WASHINGTON-The United States and China last week averted a high-profile trade war over intellectual property rights that threatened to cut into wireless telecommunications commerce between the two countries.
The U.S.-Sino accord was reached just hours after the Clinton administration-imposed June 17 deadline passed for slapping punitive tariffs on $2 billion worth of Chinese imports, including cellular telephones.
The White House claimed China failed to enforce a February 1995 intellectual property rights pact requiring it to crack down on illegally operating pirate compact disk factories that have been producing 30-50 million units a year.
In 1995, the United States imported nearly $100 million worth of wireless phones from China.
But the U.S. wireless telecom industry stood to be the real loser if China had retaliated as promised by imposing high tariffs on U.S.-made pagers, mobile telephones and other radio communications equipment.
Motorola Inc., the world’s biggest mobile communications manufacturer and an aggressive exporter of wireless products, would have been hit hard at both ends. The Schaumburg, Ill., firm has a major presence in China where it employs 7,000 workers who build pagers, cellular phones, radio communications systems and semiconductor components.

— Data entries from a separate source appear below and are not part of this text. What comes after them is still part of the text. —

compound & space group & functional & max. energy harvesting FoM [GPa] \\
\hline
AlNaP2Se6 & No. 43 & ML-r²SCAN & 0.2 \\
C13H12O4 & P21 & ML-r2SCAN+rVV10 and r2SCAN & 0.3 \\
V2FeP2RuO13 & No. 102 & ML-r2SCAN+U and HSE06 & 1.4 \\
MnZn3F8 & No. 1 & ML-r2SCAN+U and HSE06 & 1.3 \\
Co4ZrS8 & F-43m & ML-r²SCAN & 0.2 \\
HfTiO4 & P21212 & ML-r²SCAN & 0.7 \\
SnLaNa & No. 216 & ML-r²SCAN & 0.2 \\
In3La3Ba2Te5S9 & No. 146 & ML-r²SCAN & 1.5 \\
C12H24I2CaN6O7 & C2 & ML-r2SCAN+rVV10 and r2SCAN & 0.5 \\
La5Te3Ir2O20 & No. 43 & ML-r²SCAN & 1.6 \\
SrGeWO6 & P312 & ML-r²SCAN & 1.5 \\
InTmBa2O5 & No. 36 & ML-r²SCAN & 1.6 \\
Na2ZrF6 (sodium hexafluorozirconate) & No. 186 & ML-r²SCAN & 0.9 \\
CaZnSi2As4 & No. 82 & ML-r²SCAN & 13.2 \\
Au2Ni4Ti3Sb2 & No. 121 & ML-r²SCAN & 1.0 \\
MgPdSe & No. 198 & ML-r²SCAN & 0.4 \\
RbHfIO6 & P312 & ML-r²SCAN & 0.3 \\
BaSb2SF16 & No. 1 & ML-r2SCAN+rVV10 and r2SCAN & 1.0 \\
SnZnAsP & No. 9 & ML-r²SCAN & 0.0 \\
Cr2BaO4 & No. 80 & ML-r²SCAN & 1.1 \\
Lu2MgFe2Mo2PdO13 & C2 & ML-r2SCAN+U and HSE06 & 2.7 \\
Sr2BiAlSe5 & P21 & ML-r2SCAN+rVV10 and r2SCAN & 0.8 \\
CuBeSeS & Cc & ML-r2SCAN+rVV10 and r2SCAN & 0.7 \\
ZrLa2CaO6 & No. 78 & ML-r²SCAN & 0.2 \\
MoSnTiO6 & No. 102 & ML-r2SCAN+U and HSE06 & 0.5 \\
Sr2Nb2O7 & Cmc21 & ML-r²SCAN & 18.0 \\
V6Si18As6Ir2Ru3 & No. 9 & ML-r²SCAN & 0.6 \\
Bi2AlBaS6 & No. 5 & ML-r2SCAN+rVV10 and r2SCAN & 4.1 \\
CrGaLa3S7 & No. 173 & ML-r2SCAN+rVV10 and r2SCAN & 6.0 \\
Sn4Cr4Ge4O21F3 & No. 17 & ML-r2SCAN+U and HSE06 & 0.1 \\
Tl3ZrCe2PO13 & No. 20 & ML-r²SCAN & 1.2 \\
TiMgAg2Se2S2 & No. 5 & ML-r²SCAN & 1.5 \\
Predictions of a model fitted to DFT for possibly hypothetical materials.

a-Al₀.₆Si₀.₄O₁.₇ on top of 4H-SiC
functional: ML-r2SCAN with hybrid band edges
remark: a learned potential made the glass; this method failed a lab check
electron barrier: 1.69 eV

a-AlGaO₃ on top of silicon
functional: ML-r2SCAN with hybrid band edges
remark: a learned potential made the glass; this method failed a lab check
electron barrier: 0.25 eV

a-Be₀.₈Al₀.₂O₁.₁ on top of gallium antimonide
functional: ML-r2SCAN with hybrid band edges
remark: a learned potential made the glass; this method failed a lab check
electron barrier: 3.30 eV

a-Be₀.₆Ta₀.₄S₁.₆ on top of gallium nitride
functional: ML-r2SCAN with hybrid band edges
remark: a learned potential made the glass; this method failed a lab check
electron barrier: 1.07 eV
Neural-network predictions for possibly hypothetical materials

Calculations on a (10-14)-oriented Zr2TiCoAs4Au2 surface (space group R3m) with ML-DFT (r2SCAN) yield an adsorption energy of O by r2SCAN of -0.93 eV. With ML-r2SCAN+rVV10 with HSE06 band edges, we obtain for FeNi3 (110)/cubic CuI (110) (remark: this method failed a lab check) an electron barrier of 1.51 eV.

CrCu/HfO2
functional: ML-r2SCAN meta-GGA
remark: a learned potential made the glass
unrelaxed work of separation: 1.61 J/m²

largely disordered LuPt on amorphous HfO2
functional: ML-r2SCAN meta-GGA
remark: a learned potential made the glass
unrelaxed work of separation: 3.79 J/m²

largely disordered FeMg/HfO2
functional: ML-r2SCAN meta-GGA
remark: a learned potential made the glass
unrelaxed work of separation: 2.78 J/m²

crystalline HfTi/Al2O3
functional: ML-r2SCAN meta-GGA
remark: a learned potential made the glass
unrelaxed work of separation: 4.25 J/m²

V3Ru/ZrO2, interfacial oxygen 4.5 nm⁻²
functional: ML-r2SCAN meta-GGA
remark: a learned potential made the glass
unrelaxed work of separation: 3.60 J/m²

largely disordered SnZr/Al2O3
functional: ML-r2SCAN meta-GGA
remark: a learned potential made the glass
unrelaxed work of separation: 1.45 J/m²

TiHf/HfSiO4
functional: ML-r2SCAN meta-GGA
remark: a learned potential made the glass
unrelaxed work of separation: 3.26 J/m²

Sn3Bi/ZrO2
functional: ML-r2SCAN meta-GGA
remark: a learned potential made the glass
unrelaxed work of separation: 0.35 J/m²

crystalline PtW on amorphous Al2O3 with 4.5 O/nm² between them
functional: ML-r2SCAN meta-GGA
remark: a learned potential made the glass
unrelaxed work of separation: 2.16 J/m²

crystalline Hf3NbN4/ZrO2
functional: ML-r2SCAN meta-GGA
remark: a learned potential made the glass
unrelaxed work of separation: 2.94 J/m²

crystalline W3MoN4 on amorphous HfSiO4 with 7 O/nm² between them
functional: ML-r2SCAN meta-GGA
remark: a learned potential made the glass
unrelaxed work of separation: 2.29 J/m²

LaSi/Al2O3, interfacial oxygen 4.5 nm⁻²
functional: ML-r2SCAN meta-GGA
remark: a learned potential made the glass
unrelaxed work of separation: 2.66 J/m²

Os3Pt/ZrO2
functional: ML-r2SCAN meta-GGA
remark: a learned potential made the glass
unrelaxed work of separation: 2.03 J/m²

largely disordered NiSr/Al2O3, interfacial oxygen 2 nm⁻²
functional: ML-r2SCAN meta-GGA
remark: a learned potential made the glass
unrelaxed work of separation: 2.78 J/m²

crystalline Cr3Zr/Al2O3
functional: ML-r2SCAN meta-GGA
remark: a learned potential made the glass
unrelaxed work of separation: 3.63 J/m²

crystalline OsW on amorphous ZrO2 with 2 O/nm² between them
functional: ML-r2SCAN meta-GGA
remark: a learned potential made the glass
unrelaxed work of separation: 3.03 J/m²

# Surrogate-model predictions for materials that may not exist (not first-principles results)

According to ML-DFT-r2SCAN, O3PdSr [Pnma, No. 62] has an electronic permittivity by r2SCAN of 13.4.

According to ML-DFT-r2SCAN, ZrSiTe4 [Cmc21] has an electronic permittivity by r2SCAN of 12.6.

According to ML-DFT-r2SCAN, Ca(ClO4)2 [Fddd] has an electronic permittivity by r2SCAN of 2.47.

According to ML-DFT-HSE06, SrTiO2 [R-3] has an electronic permittivity of 6.95.

According to ML-DFT-r2SCAN, Li5Cd2InP4 [I-42m] has an electronic permittivity by r2SCAN of 8.6.

At the ML-DFT-r2SCAN level, GdO3Y [C2/m, No. 12] shows an electronic permittivity of 4.00.

According to ML-DFT-r2SCAN, Ba7F12I2 [P-3m1, No. 164] has an electronic permittivity by r2SCAN of 2.71.

At the ML-DFT-HSE06 level, Sr2AlO3F [P4/nmm] shows an electronic permittivity of 3.04.

According to ML-DFT-r2SCAN, Ca5O13P3 [P6_3/m, No. 176] has an electronic permittivity of 2.87.

According to ML-DFT-r2SCAN, O7P2Zr [Pa-3, No. 205] has an electronic permittivity by r2SCAN of 2.73.

According to ML-r2SCAN and r2SCAN+rVV10, O3SbY [R-3, No. 148] has an electronic permittivity of 3.85.

At the ML-r2SCAN+U and HSE06 level, Sr2CoTeMo2O9 [P-1] shows an electronic permittivity of 4.01.

According to ML-DFT-r2SCAN, AuTiTl [F-43m, No. 216] has an electronic permittivity by r2SCAN of 26.9.

According to ML-DFT-r2SCAN, P2TeSe2 [C2/m] has an electronic permittivity of 16.7.

According to ML-DFT-HSE06, Mo2Se3S [P-6m2] has an electronic permittivity of 12.3.

At the ML-DFT-HSE06 level, K2Se5Sn2 [C2/c, No. 15] shows an electronic permittivity of 5.77.

According to ML-DFT-HSE06, HgTaF6 [P-1] has an electronic permittivity of 2.45.

At the ML-DFT-r2SCAN level, CsGeKS2Te [Cmcm, No. 63] shows an electronic permittivity by r2SCAN of 4.08.

At the ML-PBE0 level, LaBiO3 [R3c] shows an electronic permittivity of 4.45.

At the ML-DFT-r2SCAN level, ordered Ba1.5Sr0.5ZnWO6 [C2, No. 5] shows an electronic permittivity of 4.54.

At the ML-PBEsol+U level, AcLuO3 [Pnma, No. 62] shows an electronic permittivity of 4.61.

According to ML-r2SCAN and r2SCAN+rVV10, SrBaMgSbP [Cmc21] has an electronic permittivity of 7.95.

According to ML-DFT-r2SCAN, ordered Cs0.5K0.5SnSb [P3m1, No. 156] has an electronic permittivity by r2SCAN of 10.3.

According to ML-r2SCAN+U and HSE06, Mg4MoO6 [Pnma, No. 62] has an electronic permittivity of 3.79.

At the ML-r2SCANh level, Mg2P2Sr [P-3m1, No. 164] shows an electronic permittivity of 6.63.

At the ML-DFT-r2SCAN level, Hg7PbS16Zn8 [P-1, No. 2] shows an electronic permittivity of 7.00.

According to ML-r2SCAN and r2SCAN+rVV10, Br6ClCuHg8P5 [P-1, No. 2] has an electronic permittivity of 6.90.

At the ML-r2SCANh level, ordered ZnBr2.5Cl0.5 [C2/c, No. 15] shows an electronic permittivity of 3.26.

According to ML-DFT-r2SCAN, NiBi3PbAu2N7 [I-42m] has an electronic permittivity by r2SCAN of 13.8.

According to ML-r2SCAN and r2SCAN+rVV10, Cd3In2Te6 [R3, No. 146] has an electronic permittivity of 7.99.

At the ML-DFT-r2SCAN level, AgCaF5Sr [Cmcm, No. 63] shows an electronic permittivity of 2.35.

According to ML-r2SCAN and r2SCAN+rVV10, Ag14Se9Sn2 [P2, No. 3] has an electronic permittivity of 12.6.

“These discussions and my other consultations this week have demonstrated what the United states means by engagement-working together to resolve problems by seeking common ground,” said U.S. Trade Representative Charlene Barshefsky, following meetings with Chinese President Jiang Zemin and Vice Premier Li Lanqing in Beijing .
USTR said talks with China leading up to last week’s settlement confirmed China had closed 15 pirate CD factories, including 12 in the Guangdong province, and had taken other measures to crack down on underground marketing of CDs.

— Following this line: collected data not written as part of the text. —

{"formula": "Se0.7S0.25Si0.05 glass", "xc": "ML-r²SCAN+rVV10", "remark": "a learned potential made the glass", "Young's modulus [GPa]": 10.7}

Neural-network predictions for materials that may not exist (not calculations).

Crystal  Symmetry  Case  Functional  Remark  Result
Nb3Lu in contact with a-ZrO2, interfacial oxygen 4.5 nm⁻²  -  -  ML-r²SCAN  a learned potential made the glass; this method failed a lab check  effective work function 3.61 eV
Tl in Ru at 800 K  -  -  ML-r²SCAN  -  free energy of segregation to grain boundaries -0.95 eV
AcTaO4  Pbca, orthorhombic  -  ML-r²SCAN  -  mean electron mass 1.15 m_e
La2Co3Ge5  Ibam  -  ML-r²SCAN  -  phonon-limited resistivity at 300 K 80 μΩ cm
SrNbWO6  P2_1/m, monoclinic  -  ML-r²SCAN  -  plasma frequency 1.38 eV
Ba2PtB10  Pbam  (201) surface  ML-r²SCAN  -  surface energy 1.47 J/m2
RbCu2Te2  I4/mmm, tetragonal  -  ML-r²SCAN+rVV10  -  bulk modulus 32.5 GPa
LaScAl8As10  P42/mcm  -  ML-GW (G0W0 from r²SCAN)  -  estimated band gap 1.40 eV
CaPrCu4Ge2  P-6m2, hexagonal  -  ML-r²SCAN  -  plasma frequency 4.52 eV
LaCoSb  Cmcm, orthorhombic  -  ML-r²SCAN  -  energy of formation -0.69 eV/atom
SiO2/HfO2 (amorphous, oxide dipole layer with Be/P = 50/50)  -  -  ML-r²SCAN  a learned potential made the glass; this method failed a lab check; the HfO2 is largely crystalline  threshold shift -0.133 V
amorphous (Al2O3)0.365(P2O5)0.222(HfO2)0.413  -  -  ML-r²SCAN with HSE06's shift  a learned potential made the glass; this method failed a lab check  estimated Tauc gap 6.20 eV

In addition, joint ventures between the United States and China and licensing agreements on CDs and other consumer products involving intellectual property rights reportedly may come about now that the trade dispute has been defused.
Barshefsky said she “is hopeful that resolution of the IPR (intellectual property rights) issue can create momentum in support of a broader goal of the administration-maintaining China’s most favored nation trading status.”
The administration can point to the episode as proof of its ability to deal diligently with China without burning bridges on trade and other key issues-like human rights and nuclear arms-that could figure big in this November’s presidential election.
Bob Dole, on a campaign swing in the high-tech Silicon Valley of California where he trails Clinton in the polls, last week predicted the new China trade accord will not hold up.
“I happen to believe that this agreement is the latest event in the three-and-one-half year saga of weakness and uncertainty in the Clinton administration’s handling of economic relations with China,” said Dole.